Ebong who briefed journalists on the postponed offering explained that the bank’s board decided to suspend the public offering because of the bearish trend in the stock market currently.
He, however, said that the bank’s growth plans is on course and it is geared towards ensuring adequate returns to shareholders and giving excellent service to customers.
Ebong said: “The phenomenon today is not what anybody envisaged. Nobody would have taught the United States and United Kingdom government would intervene in their markets.”
On the bank’s offering, he said: “Our offering came when the price started falling in the market place. So we thought it was necessary to sit back and reassess the situation and step back and look at strategies of raising funds.
“Happenings in the market makers is necessary for us to sit back and restrategise. The technical suspension on our sock had to be lifted so that we can restrategise.

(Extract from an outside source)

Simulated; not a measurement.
{"series": "Ions by the loss of Cl from M(SiCl3)Cl3, in the gas", "what_changes": "the central atom, M", "about": "These values are gathered from the members' own records, and the series may have further members that aren't given here. A pair of members is compared in the methods that have both. The methods disagree on it if two put it in opposite orders, each by more than any stated margin, and it's otherwise too close to tell if one is within that margin. Signs are counted likewise. A percentage is null where the mean size is within the margin. Agreement between methods doesn't show that they're right.", "quantities": [{"quantity": "the threshold at 0 K of dissociative attachment, with the electron on what is lost, in eV", "methods_and_checks": ["A threshold is the least energy that an electron has to bring for the parts at rest, with no barrier or resonance calculated, and a negative one means that the step gives out energy. Single points in PySCF, in a triple-zeta basis with diffuse functions (quadruple zeta for CCSD(T)), on ωB97X-D3(BJ) structures, with a shared spin–orbit shift and, unless the value is vertical, zero-point energy. A member may never have been made. Thresholds of attachment aren't checked against measurements."], "members": [{"member": "e⁻ + Ti(SiCl3)Cl3 → Ti(SiCl3)Cl2 + Cl⁻", "note": "Ti(SiCl3)Cl2 has 1 further Ti–Cl contact at a bonding distance (2.42 Å).", "ωB97M-V": -0.01, "PBE0-D3(BJ)": 0.17, "r²SCAN-D4": 0.41, "B2GP-PLYP-D3(BJ)": 0.41}, {"member": "e⁻ + Zr(SiCl3)Cl3 → Zr(SiCl3)Cl2 + Cl⁻", "note": "Zr(SiCl3)Cl2 has 1 further Zr–Cl contact at a bonding distance (2.57 Å).", "ωB97M-V": 0.89, "PBE0-D3(BJ)": 1.02, "r²SCAN-D4": 1.05, "B2GP-PLYP-D3(BJ)": 1.1}, {"member": "e⁻ + Hf(SiCl3)Cl3 → Hf(SiCl3)Cl2 + Cl⁻", "ωB97M-V": 1.85, "PBE0-D3(BJ)": 1.88, "r²SCAN-D4": 1.9, "B2GP-PLYP-D3(BJ)": 1.98}, {"member": "e⁻ + Si2Cl6 → Si(SiCl3)Cl2 + Cl⁻", "ωB97M-V": 1.06, "PBE0-D3(BJ)": 0.97, "r²SCAN-D4": 0.91, "B2GP-PLYP-D3(BJ)": 1.02, "CCSD(T)": 1.08}, {"member": "e⁻ + Ge(SiCl3)Cl3 → Ge(SiCl3)Cl2 + Cl⁻", "ωB97M-V": 0.24, "PBE0-D3(BJ)": 0.25, "r²SCAN-D4": 0.18, "B2GP-PLYP-D3(BJ)": 0.31}, {"member": "e⁻ + Sn(SiCl3)Cl3 → Sn(SiCl3)Cl2 + Cl⁻", "ωB97M-V": 0.05, "PBE0-D3(BJ)": 0.04, "r²SCAN-D4": -0.02, "B2GP-PLYP-D3(BJ)": 0.07}], "agreement": {"margin": 0.05, "all methods": {"on_each_member's_sign": {"agree": 4, "disagree": 0, "too_close_to_tell": 2}, "on_each_pair's_order": {"agree": 12, "disagree": 3}}, "PBE0-D3(BJ) against ωB97M-V": {"on_each_member's_sign": {"agree": 4, "disagree": 0, "too_close_to_tell": 2}, "on_each_pair's_order": {"agree": 13, "disagree": 1, "too_close_to_tell": 1}, "mean_difference": 0.0417, "mean_absolute_difference_as_percent_of_the_mean_size": 11.0, "mean_absolute_difference_in_changes_between_members_as_percent_of_their_mean_size": 13.8}, "r²SCAN-D4 against ωB97M-V": {"on_each_member's_sign": {"agree": 4, "disagree": 0, "too_close_to_tell": 2}, "on_each_pair's_order": {"agree": 12, "disagree": 3}, "mean_difference": 0.0583, "mean_absolute_difference_as_percent_of_the_mean_size": 22.2, "mean_absolute_difference_in_changes_between_members_as_percent_of_their_mean_size": 28.1}, "B2GP-PLYP-D3(BJ) against ωB97M-V": {"on_each_member's_sign": {"agree": 4, "disagree": 0, "too_close_to_tell": 2}, "on_each_pair's_order": {"agree": 12, "disagree": 3}, "mean_difference": 0.135, "mean_absolute_difference_as_percent_of_the_mean_size": 21.7, "mean_absolute_difference_in_changes_between_members_as_percent_of_their_mean_size": 22.6}}}, {"quantity": "the threshold at 0 K of dissociative ionisation, in eV", "methods_and_checks": ["A threshold is the least energy that an electron has to bring for the parts at rest, with no barrier or resonance calculated, and a negative one means that the step gives out energy. Single points in PySCF, in a triple-zeta basis with diffuse functions (quadruple zeta for CCSD(T)), on ωB97X-D3(BJ) structures, with a shared spin–orbit shift and, unless the value is vertical, zero-point energy. A member may never have been made. The check that follows covers only the members that are marked as within it. On 16 measured thresholds of dissociative ionisation (of halomethanes, three hydrides and three carbonyls), ωB97M-V is off by a mean of 0.25 eV (2.1%), which passes the limit of 3% that was set beforehand, as do its trends."], "members": [{"member": "e⁻ + Ti(SiCl3)Cl3 → Ti(SiCl3)Cl2⁺ + Cl + 2 e⁻", "note": "The methods disagree on the spin of Ti(SiCl3)Cl2⁺: the triplet is lower in ωB97M-V, by up to 0.05 eV. The relaxed Ti(SiCl3)Cl2⁺ is taken as the singlet in every method.", "ωB97M-V": 11.63, "PBE0-D3(BJ)": 11.62, "r²SCAN-D4": 11.65, "B2GP-PLYP-D3(BJ)": 11.6}, {"member": "e⁻ + Zr(SiCl3)Cl3 → Zr(SiCl3)Cl2⁺ (rearranged) + Cl + 2 e⁻", "note": "Zr(SiCl3)Cl2⁺ has 1 stretched or broken Cl–Si bond (3.27 Å). So this value isn't comparable with an intact ion's.", "ωB97M-V": 11.43, "PBE0-D3(BJ)": 11.45, "r²SCAN-D4": 11.49, "B2GP-PLYP-D3(BJ)": 11.37}, {"member": "e⁻ + Hf(SiCl3)Cl3 → Hf(SiCl3)Cl2⁺ (rearranged) + Cl + 2 e⁻", "note": "Hf(SiCl3)Cl2⁺ has 1 stretched or broken Si–Cl bond (3.56 Å) and 1 new Hf–Cl contact at a bonding distance (2.29 Å). So this value isn't comparable with an intact ion's.", "ωB97M-V": 11.48, "PBE0-D3(BJ)": 11.5, "r²SCAN-D4": 11.54, "B2GP-PLYP-D3(BJ)": 11.41}, {"member": "e⁻ + Si2Cl6 → Si(SiCl3)Cl2⁺ + Cl + 2 e⁻", "ωB97M-V": 12.1, "PBE0-D3(BJ)": 12.1, "r²SCAN-D4": 12.12, "B2GP-PLYP-D3(BJ)": 12.05, "CCSD(T)": 12.14}, {"member": "e⁻ + Ge(SiCl3)Cl3 → Ge(SiCl3)Cl2⁺ + Cl + 2 e⁻", "ωB97M-V": 11.55, "PBE0-D3(BJ)": 11.54, "r²SCAN-D4": 11.56, "B2GP-PLYP-D3(BJ)": 11.53}, {"member": "e⁻ + Sn(SiCl3)Cl3 → Sn(SiCl3)Cl2⁺ + Cl + 2 e⁻", "ωB97M-V": 11.41, "PBE0-D3(BJ)": 11.35, "r²SCAN-D4": 11.38, "B2GP-PLYP-D3(BJ)": 11.33}], "agreement": {"margin": 0.05, "all methods": {"on_each_member's_sign": {"agree": 6, "disagree": 0}, "on_each_pair's_order": {"agree": 12, "disagree": 0, "too_close_to_tell": 3}}, "PBE0-D3(BJ) against ωB97M-V": {"on_each_member's_sign": {"agree": 6, "disagree": 0}, "on_each_pair's_order": {"agree": 12, "disagree": 0, "too_close_to_tell": 3}, "mean_difference": -0.00667, "mean_absolute_difference_as_percent_of_the_mean_size": 0.2, "mean_absolute_difference_in_changes_between_members_as_percent_of_their_mean_size": 12.1}, "r²SCAN-D4 against ωB97M-V": {"on_each_member's_sign": {"agree": 6, "disagree": 0}, "on_each_pair's_order": {"agree": 12, "disagree": 0, "too_close_to_tell": 3}, "mean_difference": 0.0233, "mean_absolute_difference_as_percent_of_the_mean_size": 0.3, "mean_absolute_difference_in_changes_between_members_as_percent_of_their_mean_size": 14.6}, "B2GP-PLYP-D3(BJ) against ωB97M-V": {"on_each_member's_sign": {"agree": 6, "disagree": 0}, "on_each_pair's_order": {"agree": 13, "disagree": 0, "too_close_to_tell": 2}, "mean_difference": -0.0517, "mean_absolute_difference_as_percent_of_the_mean_size": 0.4, "mean_absolute_difference_in_changes_between_members_as_percent_of_their_mean_size": 10.4}}}, {"quantity": "the threshold at 0 K of dissociative attachment, with the electron on what remains, in eV", "methods_and_checks": ["A threshold is the least energy that an electron has to bring for the parts at rest, with no barrier or resonance calculated, and a negative one means that the step gives out energy. Single points in PySCF, in a triple-zeta basis with diffuse functions (quadruple zeta for CCSD(T)), on ωB97X-D3(BJ) structures, with a shared spin–orbit shift and, unless the value is vertical, zero-point energy. A member may never have been made. Thresholds of attachment aren't checked against measurements."], "members": [{"member": "e⁻ + Ti(SiCl3)Cl3 → Ti(SiCl3)Cl2⁻ + Cl", "ωB97M-V": 1.09, "PBE0-D3(BJ)": 1.36, "r²SCAN-D4": 1.75, "B2GP-PLYP-D3(BJ)": 1.69}, {"member": "e⁻ + Zr(SiCl3)Cl3 → Zr(SiCl3)Cl2⁻ (rearranged) + Cl", "note": "Zr(SiCl3)Cl2⁻ has 1 stretched or broken Cl–Si bond (4.48 Å) and 2 new Zr–Cl contacts at a bonding distance (2.64, 2.65 Å). So this value isn't comparable with an intact ion's.", "ωB97M-V": 0.84, "PBE0-D3(BJ)": 0.98, "r²SCAN-D4": 1.04, "B2GP-PLYP-D3(BJ)": 0.78}, {"member": "e⁻ + Hf(SiCl3)Cl3 → Hf(SiCl3)Cl2⁻ + Cl", "ωB97M-V": 3.36, "PBE0-D3(BJ)": 3.26, "r²SCAN-D4": 3.32, "B2GP-PLYP-D3(BJ)": 3.47}, {"member": "e⁻ + Si2Cl6 → Si(SiCl3)Cl2⁻ + Cl", "ωB97M-V": 1.42, "PBE0-D3(BJ)": 1.48, "r²SCAN-D4": 1.57, "B2GP-PLYP-D3(BJ)": 1.48, "CCSD(T)": 1.47}, {"member": "e⁻ + Ge(SiCl3)Cl3 → Ge(SiCl3)Cl2⁻ + Cl", "ωB97M-V": 0.1, "PBE0-D3(BJ)": 0.18, "r²SCAN-D4": 0.21, "B2GP-PLYP-D3(BJ)": 0.18}, {"member": "e⁻ + Sn(SiCl3)Cl3 → Sn(SiCl3)Cl2⁻ + Cl", "ωB97M-V": -0.26, "PBE0-D3(BJ)": -0.22, "r²SCAN-D4": -0.19, "B2GP-PLYP-D3(BJ)": -0.31}], "agreement": {"margin": 0.05, "all methods": {"on_each_member's_sign": {"agree": 6, "disagree": 0}, "on_each_pair's_order": {"agree": 14, "disagree": 1}}, "PBE0-D3(BJ) against ωB97M-V": {"on_each_member's_sign": {"agree": 6, "disagree": 0}, "on_each_pair's_order": {"agree": 15, "disagree": 0}, "mean_difference": 0.0817, "mean_absolute_difference_as_percent_of_the_mean_size": 9.8, "mean_absolute_difference_in_changes_between_members_as_percent_of_their_mean_size": 9.7}, "r²SCAN-D4 against ωB97M-V": {"on_each_member's_sign": {"agree": 6, "disagree": 0}, "on_each_pair's_order": {"agree": 14, "disagree": 1}, "mean_difference": 0.192, "mean_absolute_difference_as_percent_of_the_mean_size": 17.4, "mean_absolute_difference_in_changes_between_members_as_percent_of_their_mean_size": 17.6}, "B2GP-PLYP-D3(BJ) against ωB97M-V": {"on_each_member's_sign": {"agree": 6, "disagree": 0}, "on_each_pair's_order": {"agree": 14, "disagree": 1}, "mean_difference": 0.123, "mean_absolute_difference_as_percent_of_the_mean_size": 13.6, "mean_absolute_difference_in_changes_between_members_as_percent_of_their_mean_size": 17.0}}}]}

“A wise general who goes to war and sees that the war is not favourable will have to retreat and restrategise.”
On the situation in the stock market currently and the impact the global trend would have on quoted companies, Ebong said: “As far as Union Bank is concerned, we are comfortable with our strategies and where we are going. We look at value addition to investors when we go to the market to raise funds.
“Our stock is always liquid. Our investors get divided from time to time and bonus. The situation is precarious, so we are doing our best to put on a thinking cap to ensure theinvestors and customers get value.”
On moves by banks to correct general market meltdown, Ebong said: “We are on discussion with the Stock Exchange, and CBN on ways banks can extend credit to revamp the market through interim money market arrangement. It is not concluded yet, until we get regulatory approvals.